Planning issue taken to VCAT
A GROUP protesting the Bendigo mosque has confirmed it will take the matter to Victoria's planning tribunal, following serious concerns over the proposal.
Councillors last month approved the region's first mosque in a seven-two vote.
The project, funded by the Australian Islamic Mission, attracted 254 objections and 40 submissions in support.
Most of the objectors based their submissions on religious grounds, including fears the mosque would create a Muslim “enclave” and a drop in house prices.
However, many were also based on planning grounds.
City of Greater Bendigo Prue Mansfield has backed council's decision, saying the proposal is in line with all of council's planning requirements.
She said that many conditions had been put in place to alleviate concerns, including the height reduction of the minaret following a request from residents and the number of worshippers than can attend the mosque during services.
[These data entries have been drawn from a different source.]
DFT results

At the r2SCAN meta-GGA level, nitrogen substituting for oxygen in amorphous Ga2O3 (remark: a learned potential made the glass; not checked against measurements, and a related check on crystals missed; a single hole may be bound too weakly) shows a standard deviation over sites of the effective correlation energy U of 0.58 eV.
At the HSE06 (relaxed in HSE06) level, N occupying the oxygen site in a-InGaZnO4 cooled from the melt at 3 K/ps (remark: a learned potential made the glass; not checked against measurements, and a related check on crystals missed) shows a standard deviation over sites of the effective correlation energy U of 0.47 eV.
At the HSE06 hybrid DFT level, the nitrogen-on-oxygen substitutional defect in amorphous indium-gallium-zinc oxide (In:Ga:Zn molar ratio of 2:1:1) (remark: a learned potential made the glass; not checked against measurements, and a related check on crystals missed; a single hole may be bound too weakly) shows a standard deviation over sites of the effective correlation energy U of 0.62 eV.
According to HISS, the nitrogen-on-oxygen substitutional defect in amorphous indium-gallium-zinc oxide (In:Ga:Zn molar ratio of 1:4:1) (remark: a learned potential made the glass; not checked against measurements, and a related check on crystals missed; a single hole may be bound too weakly) has a standard deviation over sites of the effective correlation energy U of 0.66 eV.
According to DD-PBE0, N on O's site in amorphous In-Zn oxide (In:Zn = 1:3) (remark: a learned potential made the glass; not checked against measurements, and a related check on crystals missed; a single hole may be bound too weakly) has a standard deviation over sites of the effective correlation energy U of 0.30 eV.
At the r2SCAN meta-GGA level, the nitrogen-on-oxygen substitutional defect in amorphous indium-gallium-zinc oxide (In:Ga:Zn molar ratio of 1:1:4) (remark: a learned potential made the glass; not checked against measurements, and a related check on crystals missed; a single hole may be bound too weakly) shows a standard deviation over sites of the effective correlation energy U of 0.55 eV.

"The applicant readily agreed to reduce the height from 24.79 metres to 21.4 metres," Ms Mansfield said.
The Civil Aviation Safety Authority has no objections to this height, subject to conditions.
Ms Mansfield also confirmed that a call to prayer had not been included in the mosque application.
"This has never been included in the permit and there will be no noise allowed for external broadcasting or playing music," she said.
"This is part of the council conditions and if they broke this, we would inform them and penalise them like any other permit breach."
Other concerns include the number of people who would be allowed to worship at the mosque at any given time.
"It's hard for any place of worship to gauge numbers but once again, if the planning permit is breached council will take action to bring it into compliance," Ms Mansfield said.
She also confirmed that the wrong owner name for the Rowena Street site was put on the original application, which was amended immediately when council became aware of the issue.
"The Australian Islam Mission was originally written as the owner of the site but when we cross checked this, it was discovered it was actually a private owner," she said.
"This is a surprisingly common mistake."